• [TASK ITEM]:
Going down the data below, set down exactly the line with "Cs -3.086 -8.85 -1.015" and each line after it through the line with "Relaxed structures: Sr2MgBi2"; no other lines.

DATASET RECORDS below:

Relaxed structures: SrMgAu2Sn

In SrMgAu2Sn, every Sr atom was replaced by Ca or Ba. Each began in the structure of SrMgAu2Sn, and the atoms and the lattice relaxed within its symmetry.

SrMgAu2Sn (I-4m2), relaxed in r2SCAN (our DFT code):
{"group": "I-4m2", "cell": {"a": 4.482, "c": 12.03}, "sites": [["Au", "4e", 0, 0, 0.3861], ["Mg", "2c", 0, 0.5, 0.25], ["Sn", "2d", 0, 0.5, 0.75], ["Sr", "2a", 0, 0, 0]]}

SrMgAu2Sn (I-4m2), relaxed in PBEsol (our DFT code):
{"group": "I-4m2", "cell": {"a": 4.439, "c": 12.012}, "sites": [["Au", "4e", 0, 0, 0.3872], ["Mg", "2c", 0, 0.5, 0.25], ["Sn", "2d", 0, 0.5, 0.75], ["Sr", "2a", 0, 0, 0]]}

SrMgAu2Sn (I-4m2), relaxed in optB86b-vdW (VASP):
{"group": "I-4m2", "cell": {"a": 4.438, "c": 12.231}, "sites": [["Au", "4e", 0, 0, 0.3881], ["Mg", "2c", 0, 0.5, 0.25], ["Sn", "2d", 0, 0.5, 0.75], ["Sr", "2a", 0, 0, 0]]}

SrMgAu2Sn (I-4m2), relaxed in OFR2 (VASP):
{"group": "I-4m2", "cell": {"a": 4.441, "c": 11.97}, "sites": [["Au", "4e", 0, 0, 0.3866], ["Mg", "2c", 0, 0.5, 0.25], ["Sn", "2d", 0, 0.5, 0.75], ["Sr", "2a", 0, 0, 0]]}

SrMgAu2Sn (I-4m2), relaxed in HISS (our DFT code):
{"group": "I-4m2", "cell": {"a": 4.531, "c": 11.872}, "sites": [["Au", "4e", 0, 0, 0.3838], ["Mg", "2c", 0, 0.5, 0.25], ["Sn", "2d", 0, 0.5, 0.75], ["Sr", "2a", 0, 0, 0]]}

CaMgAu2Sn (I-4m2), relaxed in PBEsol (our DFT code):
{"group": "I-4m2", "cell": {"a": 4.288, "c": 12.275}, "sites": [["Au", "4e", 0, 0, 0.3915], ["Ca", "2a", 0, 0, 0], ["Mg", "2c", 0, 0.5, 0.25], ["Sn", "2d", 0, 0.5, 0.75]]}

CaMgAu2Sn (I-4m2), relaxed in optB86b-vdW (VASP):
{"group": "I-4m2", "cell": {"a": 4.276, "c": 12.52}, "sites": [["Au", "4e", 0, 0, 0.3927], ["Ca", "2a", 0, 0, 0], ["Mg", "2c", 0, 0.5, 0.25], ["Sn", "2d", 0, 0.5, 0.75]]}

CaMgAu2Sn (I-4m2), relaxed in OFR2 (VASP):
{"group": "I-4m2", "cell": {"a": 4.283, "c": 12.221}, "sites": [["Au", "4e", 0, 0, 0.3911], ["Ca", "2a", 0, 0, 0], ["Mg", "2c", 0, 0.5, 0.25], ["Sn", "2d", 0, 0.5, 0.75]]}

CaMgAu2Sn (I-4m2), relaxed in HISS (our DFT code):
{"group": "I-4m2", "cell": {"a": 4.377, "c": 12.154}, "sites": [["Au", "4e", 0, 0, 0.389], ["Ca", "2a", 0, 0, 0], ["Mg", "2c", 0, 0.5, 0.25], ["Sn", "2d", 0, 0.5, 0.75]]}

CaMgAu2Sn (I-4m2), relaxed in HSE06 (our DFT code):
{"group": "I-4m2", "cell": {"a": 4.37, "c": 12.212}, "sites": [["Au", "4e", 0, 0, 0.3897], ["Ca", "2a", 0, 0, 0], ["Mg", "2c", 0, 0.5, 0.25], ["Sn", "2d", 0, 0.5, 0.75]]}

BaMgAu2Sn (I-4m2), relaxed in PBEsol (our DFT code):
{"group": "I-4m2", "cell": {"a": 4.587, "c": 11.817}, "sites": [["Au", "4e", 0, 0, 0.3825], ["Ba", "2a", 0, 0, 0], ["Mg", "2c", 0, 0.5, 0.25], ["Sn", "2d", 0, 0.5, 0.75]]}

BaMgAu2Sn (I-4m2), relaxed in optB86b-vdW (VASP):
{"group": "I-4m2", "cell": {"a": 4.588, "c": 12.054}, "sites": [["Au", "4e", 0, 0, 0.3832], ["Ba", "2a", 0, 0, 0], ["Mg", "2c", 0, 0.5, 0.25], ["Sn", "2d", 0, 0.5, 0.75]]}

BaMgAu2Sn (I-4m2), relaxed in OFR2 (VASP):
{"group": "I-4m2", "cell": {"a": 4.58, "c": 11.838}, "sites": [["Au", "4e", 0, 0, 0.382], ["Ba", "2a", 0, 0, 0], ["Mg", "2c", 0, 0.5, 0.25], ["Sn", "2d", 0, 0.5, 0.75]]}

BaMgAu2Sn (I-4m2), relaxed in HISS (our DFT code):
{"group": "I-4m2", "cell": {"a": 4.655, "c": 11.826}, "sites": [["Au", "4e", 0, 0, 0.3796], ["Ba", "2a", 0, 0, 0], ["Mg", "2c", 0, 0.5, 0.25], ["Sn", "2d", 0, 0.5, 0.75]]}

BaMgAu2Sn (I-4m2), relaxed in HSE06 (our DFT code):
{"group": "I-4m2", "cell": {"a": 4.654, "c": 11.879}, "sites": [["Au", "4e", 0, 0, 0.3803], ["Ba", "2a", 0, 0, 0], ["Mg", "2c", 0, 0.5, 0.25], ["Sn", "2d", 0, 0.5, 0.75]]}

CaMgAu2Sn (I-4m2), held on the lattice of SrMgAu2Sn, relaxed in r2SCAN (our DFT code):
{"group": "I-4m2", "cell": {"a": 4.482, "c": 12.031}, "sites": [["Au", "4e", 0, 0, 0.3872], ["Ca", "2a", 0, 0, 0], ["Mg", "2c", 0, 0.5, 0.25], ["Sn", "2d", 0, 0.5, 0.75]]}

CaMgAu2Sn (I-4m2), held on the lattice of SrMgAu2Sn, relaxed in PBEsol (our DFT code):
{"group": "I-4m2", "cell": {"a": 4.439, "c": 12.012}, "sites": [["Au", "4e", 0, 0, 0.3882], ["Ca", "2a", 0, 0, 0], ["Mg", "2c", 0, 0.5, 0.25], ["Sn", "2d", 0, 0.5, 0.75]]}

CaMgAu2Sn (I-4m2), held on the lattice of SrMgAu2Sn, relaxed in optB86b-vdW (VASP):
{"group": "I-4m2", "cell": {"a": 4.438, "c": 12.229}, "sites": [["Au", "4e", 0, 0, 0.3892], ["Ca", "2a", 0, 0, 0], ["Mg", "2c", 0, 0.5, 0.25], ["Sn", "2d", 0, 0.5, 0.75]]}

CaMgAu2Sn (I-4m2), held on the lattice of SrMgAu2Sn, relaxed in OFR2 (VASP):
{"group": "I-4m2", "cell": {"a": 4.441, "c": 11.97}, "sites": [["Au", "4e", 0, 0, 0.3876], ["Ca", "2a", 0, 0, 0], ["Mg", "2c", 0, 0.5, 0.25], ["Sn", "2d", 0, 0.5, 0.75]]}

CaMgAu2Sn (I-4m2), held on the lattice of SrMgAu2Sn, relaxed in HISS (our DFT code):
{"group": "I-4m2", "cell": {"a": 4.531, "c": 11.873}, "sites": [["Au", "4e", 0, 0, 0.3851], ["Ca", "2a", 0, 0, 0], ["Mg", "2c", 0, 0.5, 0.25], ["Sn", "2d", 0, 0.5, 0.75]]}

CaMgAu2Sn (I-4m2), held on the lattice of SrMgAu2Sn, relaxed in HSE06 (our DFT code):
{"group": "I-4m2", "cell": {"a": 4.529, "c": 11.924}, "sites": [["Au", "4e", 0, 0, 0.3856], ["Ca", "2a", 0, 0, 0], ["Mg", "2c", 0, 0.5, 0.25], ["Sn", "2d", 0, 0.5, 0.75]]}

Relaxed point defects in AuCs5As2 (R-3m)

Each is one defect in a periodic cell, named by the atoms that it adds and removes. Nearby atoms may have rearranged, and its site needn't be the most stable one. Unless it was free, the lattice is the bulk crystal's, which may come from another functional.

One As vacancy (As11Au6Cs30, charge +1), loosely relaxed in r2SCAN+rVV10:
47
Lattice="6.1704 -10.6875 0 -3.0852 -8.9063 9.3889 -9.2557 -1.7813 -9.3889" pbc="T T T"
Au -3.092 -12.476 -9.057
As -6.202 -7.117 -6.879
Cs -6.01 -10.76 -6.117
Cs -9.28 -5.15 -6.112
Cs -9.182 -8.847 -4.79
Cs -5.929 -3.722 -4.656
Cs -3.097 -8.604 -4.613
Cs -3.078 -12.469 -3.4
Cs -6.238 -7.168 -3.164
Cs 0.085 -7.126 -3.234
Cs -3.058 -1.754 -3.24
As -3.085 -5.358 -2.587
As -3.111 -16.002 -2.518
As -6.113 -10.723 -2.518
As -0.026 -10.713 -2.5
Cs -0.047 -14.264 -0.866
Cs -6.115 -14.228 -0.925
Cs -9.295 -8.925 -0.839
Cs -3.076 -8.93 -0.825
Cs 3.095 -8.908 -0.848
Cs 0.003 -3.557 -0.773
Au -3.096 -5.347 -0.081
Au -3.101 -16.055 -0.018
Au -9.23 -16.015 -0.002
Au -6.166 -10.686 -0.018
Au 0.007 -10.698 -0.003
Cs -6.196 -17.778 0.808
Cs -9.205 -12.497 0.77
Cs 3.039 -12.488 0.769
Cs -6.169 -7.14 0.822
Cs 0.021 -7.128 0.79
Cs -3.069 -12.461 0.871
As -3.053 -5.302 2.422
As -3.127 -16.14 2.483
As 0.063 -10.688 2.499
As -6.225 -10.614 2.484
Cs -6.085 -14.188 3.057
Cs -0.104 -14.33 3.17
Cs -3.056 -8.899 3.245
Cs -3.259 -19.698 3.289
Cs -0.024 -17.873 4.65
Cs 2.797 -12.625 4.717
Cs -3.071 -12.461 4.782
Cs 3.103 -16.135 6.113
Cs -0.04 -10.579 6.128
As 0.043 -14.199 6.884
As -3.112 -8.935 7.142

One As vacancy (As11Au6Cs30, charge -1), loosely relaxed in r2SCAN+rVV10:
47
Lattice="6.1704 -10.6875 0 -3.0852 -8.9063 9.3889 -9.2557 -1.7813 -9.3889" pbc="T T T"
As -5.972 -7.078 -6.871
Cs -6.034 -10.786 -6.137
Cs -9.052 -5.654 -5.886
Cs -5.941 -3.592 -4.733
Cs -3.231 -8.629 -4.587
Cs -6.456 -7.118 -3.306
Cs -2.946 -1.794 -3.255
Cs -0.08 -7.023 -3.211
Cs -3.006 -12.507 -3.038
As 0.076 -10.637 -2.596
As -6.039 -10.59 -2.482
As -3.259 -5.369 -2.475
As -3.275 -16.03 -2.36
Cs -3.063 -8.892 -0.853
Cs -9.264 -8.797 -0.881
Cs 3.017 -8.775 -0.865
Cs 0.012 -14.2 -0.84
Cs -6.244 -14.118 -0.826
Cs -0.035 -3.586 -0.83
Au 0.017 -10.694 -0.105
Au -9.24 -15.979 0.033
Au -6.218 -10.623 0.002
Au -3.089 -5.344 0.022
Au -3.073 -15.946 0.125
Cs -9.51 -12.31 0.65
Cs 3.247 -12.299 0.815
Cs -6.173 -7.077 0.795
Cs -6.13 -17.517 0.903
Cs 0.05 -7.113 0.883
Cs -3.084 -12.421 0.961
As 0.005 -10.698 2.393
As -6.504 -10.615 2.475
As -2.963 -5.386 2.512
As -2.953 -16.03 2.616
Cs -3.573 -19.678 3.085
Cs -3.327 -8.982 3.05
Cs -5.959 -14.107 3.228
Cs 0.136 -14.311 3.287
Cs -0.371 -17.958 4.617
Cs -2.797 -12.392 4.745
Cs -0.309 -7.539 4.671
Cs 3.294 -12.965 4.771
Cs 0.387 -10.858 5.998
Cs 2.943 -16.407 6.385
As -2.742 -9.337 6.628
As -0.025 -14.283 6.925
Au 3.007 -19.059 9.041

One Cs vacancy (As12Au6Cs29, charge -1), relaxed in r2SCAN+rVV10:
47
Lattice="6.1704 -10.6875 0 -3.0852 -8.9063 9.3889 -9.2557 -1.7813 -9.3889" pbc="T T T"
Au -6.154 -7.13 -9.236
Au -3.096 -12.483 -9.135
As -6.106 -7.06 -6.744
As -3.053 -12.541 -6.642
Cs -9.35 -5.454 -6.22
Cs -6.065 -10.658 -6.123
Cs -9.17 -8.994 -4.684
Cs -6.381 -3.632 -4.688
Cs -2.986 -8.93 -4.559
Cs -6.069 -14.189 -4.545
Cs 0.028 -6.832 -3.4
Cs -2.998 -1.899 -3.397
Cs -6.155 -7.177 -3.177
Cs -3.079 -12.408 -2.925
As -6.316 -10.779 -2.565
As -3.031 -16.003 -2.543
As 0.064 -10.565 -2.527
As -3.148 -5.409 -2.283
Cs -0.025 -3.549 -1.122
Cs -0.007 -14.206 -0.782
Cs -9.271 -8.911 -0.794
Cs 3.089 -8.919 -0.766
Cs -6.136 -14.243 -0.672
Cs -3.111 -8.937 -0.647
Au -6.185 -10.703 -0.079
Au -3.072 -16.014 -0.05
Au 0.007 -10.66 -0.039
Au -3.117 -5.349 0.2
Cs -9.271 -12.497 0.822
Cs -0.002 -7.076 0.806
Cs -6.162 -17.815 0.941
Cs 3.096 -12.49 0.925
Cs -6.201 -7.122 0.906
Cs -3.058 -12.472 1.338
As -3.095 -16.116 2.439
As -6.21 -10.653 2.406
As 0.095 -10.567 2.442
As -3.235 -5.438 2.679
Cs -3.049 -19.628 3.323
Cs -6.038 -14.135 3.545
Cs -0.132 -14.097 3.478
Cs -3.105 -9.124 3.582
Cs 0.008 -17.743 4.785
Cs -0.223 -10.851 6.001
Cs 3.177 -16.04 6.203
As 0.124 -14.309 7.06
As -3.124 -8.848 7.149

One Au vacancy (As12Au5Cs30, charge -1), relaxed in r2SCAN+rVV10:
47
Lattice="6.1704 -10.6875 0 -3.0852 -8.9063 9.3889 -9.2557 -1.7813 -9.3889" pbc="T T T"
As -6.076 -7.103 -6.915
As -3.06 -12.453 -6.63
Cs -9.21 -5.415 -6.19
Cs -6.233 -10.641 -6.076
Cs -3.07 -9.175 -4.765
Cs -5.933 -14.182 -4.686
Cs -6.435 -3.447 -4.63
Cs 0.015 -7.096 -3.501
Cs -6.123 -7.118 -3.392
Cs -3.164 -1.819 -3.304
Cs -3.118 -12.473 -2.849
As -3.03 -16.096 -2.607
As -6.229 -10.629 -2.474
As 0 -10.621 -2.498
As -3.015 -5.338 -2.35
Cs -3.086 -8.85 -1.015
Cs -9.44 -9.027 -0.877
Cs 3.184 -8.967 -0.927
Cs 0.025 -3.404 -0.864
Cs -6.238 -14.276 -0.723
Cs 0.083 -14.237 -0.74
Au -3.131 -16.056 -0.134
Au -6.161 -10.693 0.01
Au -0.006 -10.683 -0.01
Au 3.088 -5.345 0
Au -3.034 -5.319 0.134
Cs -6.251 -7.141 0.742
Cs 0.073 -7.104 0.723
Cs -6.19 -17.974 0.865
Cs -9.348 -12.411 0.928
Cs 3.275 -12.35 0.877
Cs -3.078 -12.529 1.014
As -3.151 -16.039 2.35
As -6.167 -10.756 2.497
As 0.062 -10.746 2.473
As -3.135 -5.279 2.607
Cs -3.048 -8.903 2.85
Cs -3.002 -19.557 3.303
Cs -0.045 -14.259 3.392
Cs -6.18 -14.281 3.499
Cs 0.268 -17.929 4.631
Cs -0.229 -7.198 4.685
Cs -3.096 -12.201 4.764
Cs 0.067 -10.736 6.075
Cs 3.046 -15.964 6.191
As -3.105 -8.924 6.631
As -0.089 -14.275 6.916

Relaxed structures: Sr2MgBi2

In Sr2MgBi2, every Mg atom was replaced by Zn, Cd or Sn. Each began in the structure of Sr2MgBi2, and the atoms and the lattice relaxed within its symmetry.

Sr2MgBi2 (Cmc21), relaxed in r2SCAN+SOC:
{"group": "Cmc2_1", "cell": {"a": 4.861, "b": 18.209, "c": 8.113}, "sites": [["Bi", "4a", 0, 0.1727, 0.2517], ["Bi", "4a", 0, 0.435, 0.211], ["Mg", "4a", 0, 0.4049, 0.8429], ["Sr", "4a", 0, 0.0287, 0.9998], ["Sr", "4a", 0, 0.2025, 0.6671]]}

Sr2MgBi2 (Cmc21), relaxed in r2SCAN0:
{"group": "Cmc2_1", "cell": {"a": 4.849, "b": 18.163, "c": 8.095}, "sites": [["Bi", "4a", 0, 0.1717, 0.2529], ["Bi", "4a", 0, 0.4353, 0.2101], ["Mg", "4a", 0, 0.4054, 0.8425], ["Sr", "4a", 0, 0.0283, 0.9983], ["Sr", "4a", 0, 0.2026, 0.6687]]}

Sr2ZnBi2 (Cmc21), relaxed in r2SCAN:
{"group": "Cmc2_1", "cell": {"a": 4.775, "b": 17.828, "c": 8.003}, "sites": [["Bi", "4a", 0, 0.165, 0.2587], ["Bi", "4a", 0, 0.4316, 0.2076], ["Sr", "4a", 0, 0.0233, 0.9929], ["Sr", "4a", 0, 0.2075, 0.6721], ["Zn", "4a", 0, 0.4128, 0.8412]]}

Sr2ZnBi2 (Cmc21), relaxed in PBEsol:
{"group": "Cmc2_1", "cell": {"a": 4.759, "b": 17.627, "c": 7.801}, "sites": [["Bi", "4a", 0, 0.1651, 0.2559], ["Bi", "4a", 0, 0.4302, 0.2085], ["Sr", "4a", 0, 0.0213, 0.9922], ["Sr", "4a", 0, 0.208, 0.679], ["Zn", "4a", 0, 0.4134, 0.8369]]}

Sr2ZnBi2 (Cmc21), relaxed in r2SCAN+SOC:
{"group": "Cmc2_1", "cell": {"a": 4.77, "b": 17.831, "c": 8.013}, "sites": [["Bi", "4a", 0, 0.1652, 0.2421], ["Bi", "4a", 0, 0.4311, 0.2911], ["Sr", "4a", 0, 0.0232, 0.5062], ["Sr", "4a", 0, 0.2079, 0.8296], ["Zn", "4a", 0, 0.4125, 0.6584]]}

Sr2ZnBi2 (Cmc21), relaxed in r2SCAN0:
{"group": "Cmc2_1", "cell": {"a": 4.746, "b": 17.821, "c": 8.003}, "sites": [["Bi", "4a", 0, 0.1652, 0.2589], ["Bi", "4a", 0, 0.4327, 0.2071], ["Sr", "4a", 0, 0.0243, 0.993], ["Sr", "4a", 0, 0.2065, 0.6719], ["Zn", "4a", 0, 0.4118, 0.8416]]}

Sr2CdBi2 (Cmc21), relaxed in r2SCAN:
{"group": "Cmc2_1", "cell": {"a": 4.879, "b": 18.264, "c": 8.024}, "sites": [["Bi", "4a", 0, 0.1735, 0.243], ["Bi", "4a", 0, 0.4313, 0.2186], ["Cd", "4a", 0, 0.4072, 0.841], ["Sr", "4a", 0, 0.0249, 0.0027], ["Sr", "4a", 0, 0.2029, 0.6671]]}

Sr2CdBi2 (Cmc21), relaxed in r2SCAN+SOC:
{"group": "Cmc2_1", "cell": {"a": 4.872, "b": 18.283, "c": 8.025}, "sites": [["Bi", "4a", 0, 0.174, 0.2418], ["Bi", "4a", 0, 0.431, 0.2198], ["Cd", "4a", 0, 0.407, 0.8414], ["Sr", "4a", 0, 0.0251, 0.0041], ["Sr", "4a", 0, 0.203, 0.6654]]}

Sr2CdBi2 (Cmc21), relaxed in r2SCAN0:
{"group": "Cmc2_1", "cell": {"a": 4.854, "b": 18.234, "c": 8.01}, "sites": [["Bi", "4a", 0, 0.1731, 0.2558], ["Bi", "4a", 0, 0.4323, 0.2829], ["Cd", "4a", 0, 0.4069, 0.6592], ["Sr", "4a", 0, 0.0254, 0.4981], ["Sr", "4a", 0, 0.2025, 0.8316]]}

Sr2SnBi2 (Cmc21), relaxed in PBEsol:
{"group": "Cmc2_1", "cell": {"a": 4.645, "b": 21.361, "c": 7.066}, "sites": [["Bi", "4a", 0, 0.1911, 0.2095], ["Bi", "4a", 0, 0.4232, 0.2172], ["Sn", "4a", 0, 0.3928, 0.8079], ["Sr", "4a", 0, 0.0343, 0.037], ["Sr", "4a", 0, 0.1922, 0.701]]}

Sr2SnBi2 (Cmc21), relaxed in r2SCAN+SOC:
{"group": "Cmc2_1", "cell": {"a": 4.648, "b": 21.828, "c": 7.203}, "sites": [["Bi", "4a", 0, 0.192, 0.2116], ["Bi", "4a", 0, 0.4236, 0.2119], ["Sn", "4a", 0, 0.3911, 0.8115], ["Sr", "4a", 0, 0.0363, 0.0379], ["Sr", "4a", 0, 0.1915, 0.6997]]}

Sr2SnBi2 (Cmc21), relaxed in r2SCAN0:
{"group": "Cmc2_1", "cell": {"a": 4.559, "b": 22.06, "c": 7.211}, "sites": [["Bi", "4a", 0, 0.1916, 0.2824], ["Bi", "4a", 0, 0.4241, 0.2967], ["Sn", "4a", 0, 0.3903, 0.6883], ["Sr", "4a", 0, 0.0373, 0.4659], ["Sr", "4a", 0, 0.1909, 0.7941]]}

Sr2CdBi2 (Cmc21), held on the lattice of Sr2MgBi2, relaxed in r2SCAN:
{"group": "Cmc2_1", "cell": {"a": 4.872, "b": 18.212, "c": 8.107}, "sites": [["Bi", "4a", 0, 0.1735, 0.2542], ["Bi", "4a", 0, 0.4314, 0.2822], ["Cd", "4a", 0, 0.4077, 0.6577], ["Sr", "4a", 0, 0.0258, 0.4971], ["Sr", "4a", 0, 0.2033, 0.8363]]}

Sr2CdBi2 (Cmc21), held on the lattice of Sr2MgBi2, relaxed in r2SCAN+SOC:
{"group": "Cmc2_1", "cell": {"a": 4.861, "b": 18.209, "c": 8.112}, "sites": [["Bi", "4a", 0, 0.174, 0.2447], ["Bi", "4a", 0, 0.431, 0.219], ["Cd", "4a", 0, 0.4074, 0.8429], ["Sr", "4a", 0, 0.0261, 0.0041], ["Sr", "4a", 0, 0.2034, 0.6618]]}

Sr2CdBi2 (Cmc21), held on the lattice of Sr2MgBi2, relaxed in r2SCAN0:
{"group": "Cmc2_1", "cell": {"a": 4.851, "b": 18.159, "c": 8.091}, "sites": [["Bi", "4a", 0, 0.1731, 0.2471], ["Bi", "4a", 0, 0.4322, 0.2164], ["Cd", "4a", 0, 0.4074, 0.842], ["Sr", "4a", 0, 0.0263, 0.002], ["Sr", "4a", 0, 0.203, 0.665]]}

End of DATASET RECORDS.

• [SOLUTION TO THIS EXERCISE]:
Cs -3.086 -8.85 -1.015
Cs -9.44 -9.027 -0.877
Cs 3.184 -8.967 -0.927
Cs 0.025 -3.404 -0.864
Cs -6.238 -14.276 -0.723
Cs 0.083 -14.237 -0.74
Au -3.131 -16.056 -0.134
Au -6.161 -10.693 0.01
Au -0.006 -10.683 -0.01
Au 3.088 -5.345 0
Au -3.034 -5.319 0.134
Cs -6.251 -7.141 0.742
Cs 0.073 -7.104 0.723
Cs -6.19 -17.974 0.865
Cs -9.348 -12.411 0.928
Cs 3.275 -12.35 0.877
Cs -3.078 -12.529 1.014
As -3.151 -16.039 2.35
As -6.167 -10.756 2.497
As 0.062 -10.746 2.473
As -3.135 -5.279 2.607
Cs -3.048 -8.903 2.85
Cs -3.002 -19.557 3.303
Cs -0.045 -14.259 3.392
Cs -6.18 -14.281 3.499
Cs 0.268 -17.929 4.631
Cs -0.229 -7.198 4.685
Cs -3.096 -12.201 4.764
Cs 0.067 -10.736 6.075
Cs 3.046 -15.964 6.191
As -3.105 -8.924 6.631
As -0.089 -14.275 6.916

Relaxed structures: Sr2MgBi2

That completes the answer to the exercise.